(EXTRACT TO READ begins)

Merge pull request #84 from vasqu/fix-mamba2-slow-path

[Mamba2] Fix slow path
fla-org · Nov 23, 2024 · 05ed6f8 · 05ed6f8
2 parents 5cc40c5 + 7c6c3d2
commit 05ed6f8
Showing 1 changed file with 14 additions and 16 deletions.
diff --git a/fla/models/mamba2/modeling_mamba2.py b/fla/models/mamba2/modeling_mamba2.py
@@ -542,46 +542,44 @@ def torch_forward(
             # This is the analog of a causal mask
             L = torch.exp(segment_sum(A))
 
-            # First, contraction of C and B to get G (attention-weights like)
+            # Contraction of C and B to get G (attention-weights like)
             # shape: (b, c, l, s, h, n)
             G_intermediate = C[:, :, :, None, :, :] * B[:, :, None, :, :, :]
             G = G_intermediate.sum(dim=-1)  # shape: (b, c, l, s, h)
 
-            # Step 2: Compute M, equivalent to applying attention mask to weights
+            # Compute M, equivalent to applying attention mask to weights
             M_intermediate = G[..., None] * L.permute(0, 2, 3, 4, 1)[..., None]
             M = M_intermediate.sum(dim=-1)
 
-            # Step 3: Compute Y_diag (apply to values)
-            Y_diag = (M[..., None] * hidden_states[:, :, None]).sum(3)
+            # Compute Y_diag (apply to values)
+            Y_diag = (M[..., None] * hidden_states[:, :, None]).sum(dim=3)
 
+            # 2. Compute the state for each intra-chunk
             # (right term of low-rank factorization of off-diagonal blocks; B terms)
-
             decay_states = torch.exp((A_cumsum[:, :, :, -1:] - A_cumsum))
-            B_decay_contraction = B * decay_states.permute(0, 2, 3, 1)[..., None]
-            # permute back B * decay states
-            states = (B_decay_contraction.permute(0, 1, 3, 2, 4)[..., None] *
-                      hidden_states.permute(0, 1, 3, 2, 4)[..., None, :]).sum(dim=3).permute(0, 1, 2, 4, 3)
+            B_decay = B * decay_states.permute(0, -2, -1, 1)[..., None]
+            states = (B_decay[..., None, :] * hidden_states[..., None]).sum(dim=2)
+
+            # 3. Compute the inter-chunk SSM recurrence; produces correct SSM states at chunk boundaries
+            # (middle term of factorization of off-diag blocks; A terms)

(EXTRACT TO READ ends)

## THE PROBLEM
In the commit page on the Mamba2 slow path fix, how many additions and how many deletions does the one changed file have?

(LISTED RECORDS begins)

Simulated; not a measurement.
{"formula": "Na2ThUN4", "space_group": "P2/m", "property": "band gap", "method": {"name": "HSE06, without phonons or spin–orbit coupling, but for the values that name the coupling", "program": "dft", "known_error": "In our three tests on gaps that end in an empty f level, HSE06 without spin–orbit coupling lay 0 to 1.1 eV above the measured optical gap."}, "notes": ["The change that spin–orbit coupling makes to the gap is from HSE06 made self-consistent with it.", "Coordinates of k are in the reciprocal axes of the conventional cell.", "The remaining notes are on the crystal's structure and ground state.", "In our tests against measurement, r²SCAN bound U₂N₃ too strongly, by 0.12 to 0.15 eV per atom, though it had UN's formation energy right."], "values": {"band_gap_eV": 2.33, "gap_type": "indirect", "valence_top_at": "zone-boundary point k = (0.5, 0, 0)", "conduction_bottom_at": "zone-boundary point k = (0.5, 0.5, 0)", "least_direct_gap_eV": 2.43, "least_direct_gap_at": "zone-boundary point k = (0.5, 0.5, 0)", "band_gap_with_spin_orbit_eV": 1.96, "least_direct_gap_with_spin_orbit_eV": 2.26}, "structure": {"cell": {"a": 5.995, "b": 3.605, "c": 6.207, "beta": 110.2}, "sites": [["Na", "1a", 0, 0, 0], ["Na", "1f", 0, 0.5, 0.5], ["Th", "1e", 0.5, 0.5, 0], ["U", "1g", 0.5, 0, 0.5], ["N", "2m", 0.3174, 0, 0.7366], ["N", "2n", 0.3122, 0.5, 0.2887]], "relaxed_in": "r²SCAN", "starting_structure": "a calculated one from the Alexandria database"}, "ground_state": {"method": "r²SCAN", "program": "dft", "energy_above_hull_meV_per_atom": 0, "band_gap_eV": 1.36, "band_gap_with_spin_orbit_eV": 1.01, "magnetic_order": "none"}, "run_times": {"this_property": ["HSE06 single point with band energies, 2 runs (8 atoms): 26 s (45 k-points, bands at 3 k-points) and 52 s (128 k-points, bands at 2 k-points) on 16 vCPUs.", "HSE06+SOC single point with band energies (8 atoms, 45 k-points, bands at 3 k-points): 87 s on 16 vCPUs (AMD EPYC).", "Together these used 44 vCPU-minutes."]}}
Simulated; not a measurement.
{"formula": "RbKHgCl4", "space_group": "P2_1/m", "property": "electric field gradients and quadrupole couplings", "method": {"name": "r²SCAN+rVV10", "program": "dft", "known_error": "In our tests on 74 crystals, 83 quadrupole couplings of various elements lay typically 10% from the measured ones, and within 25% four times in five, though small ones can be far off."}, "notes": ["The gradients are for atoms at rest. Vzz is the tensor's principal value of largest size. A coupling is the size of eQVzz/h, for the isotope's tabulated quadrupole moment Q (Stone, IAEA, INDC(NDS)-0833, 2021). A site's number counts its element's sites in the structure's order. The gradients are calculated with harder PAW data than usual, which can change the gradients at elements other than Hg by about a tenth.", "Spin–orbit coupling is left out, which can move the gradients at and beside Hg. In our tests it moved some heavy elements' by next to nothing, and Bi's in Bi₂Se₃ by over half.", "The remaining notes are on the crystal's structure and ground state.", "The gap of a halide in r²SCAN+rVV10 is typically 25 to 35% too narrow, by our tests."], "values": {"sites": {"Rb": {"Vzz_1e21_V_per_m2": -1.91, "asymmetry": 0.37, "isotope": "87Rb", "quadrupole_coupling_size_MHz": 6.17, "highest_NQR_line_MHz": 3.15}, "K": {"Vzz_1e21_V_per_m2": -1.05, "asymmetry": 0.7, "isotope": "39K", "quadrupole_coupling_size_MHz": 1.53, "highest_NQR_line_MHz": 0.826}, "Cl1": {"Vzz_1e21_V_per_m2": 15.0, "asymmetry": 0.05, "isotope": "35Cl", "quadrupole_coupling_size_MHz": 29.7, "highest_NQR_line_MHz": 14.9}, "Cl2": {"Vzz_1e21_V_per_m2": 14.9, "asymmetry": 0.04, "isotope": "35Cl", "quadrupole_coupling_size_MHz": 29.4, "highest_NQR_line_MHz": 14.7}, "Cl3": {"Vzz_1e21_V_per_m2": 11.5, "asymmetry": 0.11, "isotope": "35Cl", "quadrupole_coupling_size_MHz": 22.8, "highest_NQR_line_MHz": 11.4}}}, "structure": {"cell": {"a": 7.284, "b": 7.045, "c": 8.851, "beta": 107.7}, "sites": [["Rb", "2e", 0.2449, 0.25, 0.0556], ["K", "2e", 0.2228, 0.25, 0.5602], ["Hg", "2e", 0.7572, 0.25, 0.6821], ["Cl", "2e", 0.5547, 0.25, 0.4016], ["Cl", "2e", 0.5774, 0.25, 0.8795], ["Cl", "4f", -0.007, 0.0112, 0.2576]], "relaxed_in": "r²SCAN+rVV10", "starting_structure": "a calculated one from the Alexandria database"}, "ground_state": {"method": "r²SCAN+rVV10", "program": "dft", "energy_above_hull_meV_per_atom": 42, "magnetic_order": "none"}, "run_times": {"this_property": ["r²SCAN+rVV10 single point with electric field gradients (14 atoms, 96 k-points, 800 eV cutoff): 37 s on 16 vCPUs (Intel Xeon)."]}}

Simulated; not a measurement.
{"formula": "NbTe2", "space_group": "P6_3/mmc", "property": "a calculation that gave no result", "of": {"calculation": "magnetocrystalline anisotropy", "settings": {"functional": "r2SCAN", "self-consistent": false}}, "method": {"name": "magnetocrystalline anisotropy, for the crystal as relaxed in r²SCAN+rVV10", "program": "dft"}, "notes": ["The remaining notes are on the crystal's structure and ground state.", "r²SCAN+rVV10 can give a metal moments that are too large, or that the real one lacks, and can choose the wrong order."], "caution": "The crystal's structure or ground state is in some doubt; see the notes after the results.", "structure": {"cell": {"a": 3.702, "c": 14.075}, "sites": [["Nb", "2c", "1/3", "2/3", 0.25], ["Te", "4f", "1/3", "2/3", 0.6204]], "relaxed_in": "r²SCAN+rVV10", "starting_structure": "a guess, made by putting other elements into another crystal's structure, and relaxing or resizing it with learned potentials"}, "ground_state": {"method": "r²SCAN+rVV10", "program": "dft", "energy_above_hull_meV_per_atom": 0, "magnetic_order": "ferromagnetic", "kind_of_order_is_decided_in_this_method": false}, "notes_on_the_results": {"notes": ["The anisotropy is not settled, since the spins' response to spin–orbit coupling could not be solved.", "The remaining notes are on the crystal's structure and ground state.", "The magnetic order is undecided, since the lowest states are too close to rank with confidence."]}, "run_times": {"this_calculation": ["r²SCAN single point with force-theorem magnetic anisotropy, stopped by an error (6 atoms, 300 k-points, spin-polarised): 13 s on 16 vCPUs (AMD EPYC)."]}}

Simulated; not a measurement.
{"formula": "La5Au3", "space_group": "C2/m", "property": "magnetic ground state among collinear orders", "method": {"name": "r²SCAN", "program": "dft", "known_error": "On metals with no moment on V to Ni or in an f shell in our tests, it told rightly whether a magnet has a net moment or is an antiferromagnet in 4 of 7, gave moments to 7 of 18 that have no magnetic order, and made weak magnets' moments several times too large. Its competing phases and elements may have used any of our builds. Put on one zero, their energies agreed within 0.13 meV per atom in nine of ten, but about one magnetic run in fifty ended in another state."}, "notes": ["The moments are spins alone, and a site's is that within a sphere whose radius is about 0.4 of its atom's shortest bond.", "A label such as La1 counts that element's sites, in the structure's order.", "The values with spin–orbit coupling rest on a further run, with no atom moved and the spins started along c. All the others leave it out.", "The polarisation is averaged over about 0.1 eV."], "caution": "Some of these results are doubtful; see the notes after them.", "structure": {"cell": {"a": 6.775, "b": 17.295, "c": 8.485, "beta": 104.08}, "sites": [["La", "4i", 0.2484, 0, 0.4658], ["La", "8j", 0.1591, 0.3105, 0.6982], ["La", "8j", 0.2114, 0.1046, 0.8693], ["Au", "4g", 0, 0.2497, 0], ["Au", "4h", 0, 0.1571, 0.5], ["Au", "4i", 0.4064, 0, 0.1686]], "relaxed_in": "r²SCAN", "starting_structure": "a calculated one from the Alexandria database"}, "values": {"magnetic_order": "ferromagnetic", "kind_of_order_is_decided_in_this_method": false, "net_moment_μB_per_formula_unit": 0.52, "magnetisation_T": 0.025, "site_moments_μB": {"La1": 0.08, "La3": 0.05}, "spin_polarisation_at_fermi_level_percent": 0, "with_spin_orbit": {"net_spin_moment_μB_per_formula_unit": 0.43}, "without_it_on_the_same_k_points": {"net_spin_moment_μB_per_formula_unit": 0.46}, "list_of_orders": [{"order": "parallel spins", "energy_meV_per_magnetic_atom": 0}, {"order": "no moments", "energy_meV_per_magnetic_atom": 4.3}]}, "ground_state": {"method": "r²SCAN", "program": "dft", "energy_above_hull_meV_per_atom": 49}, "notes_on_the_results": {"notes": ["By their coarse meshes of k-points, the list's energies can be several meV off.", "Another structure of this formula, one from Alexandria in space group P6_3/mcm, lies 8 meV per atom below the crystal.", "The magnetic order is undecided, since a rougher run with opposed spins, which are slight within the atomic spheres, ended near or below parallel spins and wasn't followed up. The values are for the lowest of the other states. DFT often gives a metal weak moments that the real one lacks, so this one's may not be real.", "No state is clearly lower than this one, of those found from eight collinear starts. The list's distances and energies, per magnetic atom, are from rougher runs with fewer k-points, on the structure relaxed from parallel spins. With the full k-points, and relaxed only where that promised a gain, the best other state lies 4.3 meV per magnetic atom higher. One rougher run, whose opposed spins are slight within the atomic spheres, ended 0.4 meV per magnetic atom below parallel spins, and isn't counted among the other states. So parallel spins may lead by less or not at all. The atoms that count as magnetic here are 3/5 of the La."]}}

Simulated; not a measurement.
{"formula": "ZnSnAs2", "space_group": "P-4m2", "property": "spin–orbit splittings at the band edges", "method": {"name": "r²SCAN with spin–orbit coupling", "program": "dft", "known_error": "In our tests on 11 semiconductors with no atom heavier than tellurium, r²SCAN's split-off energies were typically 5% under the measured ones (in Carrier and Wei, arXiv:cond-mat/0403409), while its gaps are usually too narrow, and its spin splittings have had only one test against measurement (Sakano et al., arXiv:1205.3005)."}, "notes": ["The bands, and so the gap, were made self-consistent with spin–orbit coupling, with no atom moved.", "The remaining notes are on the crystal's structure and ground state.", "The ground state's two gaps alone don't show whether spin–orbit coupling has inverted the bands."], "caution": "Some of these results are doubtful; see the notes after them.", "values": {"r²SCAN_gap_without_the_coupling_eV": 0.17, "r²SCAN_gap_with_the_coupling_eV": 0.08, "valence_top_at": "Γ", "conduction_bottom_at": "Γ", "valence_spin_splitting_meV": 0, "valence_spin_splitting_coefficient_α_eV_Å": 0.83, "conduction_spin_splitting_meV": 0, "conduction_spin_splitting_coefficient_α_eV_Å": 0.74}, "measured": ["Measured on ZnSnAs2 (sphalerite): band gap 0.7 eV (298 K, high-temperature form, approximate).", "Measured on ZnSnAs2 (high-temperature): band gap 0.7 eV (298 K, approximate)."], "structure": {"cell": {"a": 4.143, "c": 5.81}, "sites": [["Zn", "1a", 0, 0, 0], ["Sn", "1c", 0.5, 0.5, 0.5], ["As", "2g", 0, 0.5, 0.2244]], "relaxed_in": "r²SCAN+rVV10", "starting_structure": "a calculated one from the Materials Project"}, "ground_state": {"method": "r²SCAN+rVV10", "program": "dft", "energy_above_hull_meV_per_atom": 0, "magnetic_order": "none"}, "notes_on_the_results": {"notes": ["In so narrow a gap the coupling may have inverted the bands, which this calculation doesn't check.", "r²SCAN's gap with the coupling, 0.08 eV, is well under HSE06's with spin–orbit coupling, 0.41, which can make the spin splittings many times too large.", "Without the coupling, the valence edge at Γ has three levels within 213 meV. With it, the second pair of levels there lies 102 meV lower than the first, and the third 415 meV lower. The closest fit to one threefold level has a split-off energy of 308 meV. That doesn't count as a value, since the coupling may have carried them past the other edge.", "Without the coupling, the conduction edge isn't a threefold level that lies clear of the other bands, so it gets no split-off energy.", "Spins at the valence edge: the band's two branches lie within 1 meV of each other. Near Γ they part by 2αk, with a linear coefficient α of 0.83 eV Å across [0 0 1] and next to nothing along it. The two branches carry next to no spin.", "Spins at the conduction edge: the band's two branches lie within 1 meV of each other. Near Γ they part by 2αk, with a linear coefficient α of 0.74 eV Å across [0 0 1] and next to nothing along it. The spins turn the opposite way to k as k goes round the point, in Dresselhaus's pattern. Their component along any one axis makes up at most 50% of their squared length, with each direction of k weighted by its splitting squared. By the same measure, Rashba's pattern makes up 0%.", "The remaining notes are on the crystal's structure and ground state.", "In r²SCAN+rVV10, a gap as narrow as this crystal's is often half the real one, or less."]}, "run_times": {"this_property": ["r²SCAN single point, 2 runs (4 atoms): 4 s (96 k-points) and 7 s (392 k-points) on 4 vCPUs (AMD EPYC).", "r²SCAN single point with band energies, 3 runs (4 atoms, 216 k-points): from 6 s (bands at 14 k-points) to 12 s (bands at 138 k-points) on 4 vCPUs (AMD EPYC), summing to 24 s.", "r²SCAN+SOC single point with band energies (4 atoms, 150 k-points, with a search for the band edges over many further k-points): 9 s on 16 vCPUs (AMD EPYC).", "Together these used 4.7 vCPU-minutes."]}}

(LISTED RECORDS ends)

## EXERCISE RESPONSE
14 additions and 16 deletions.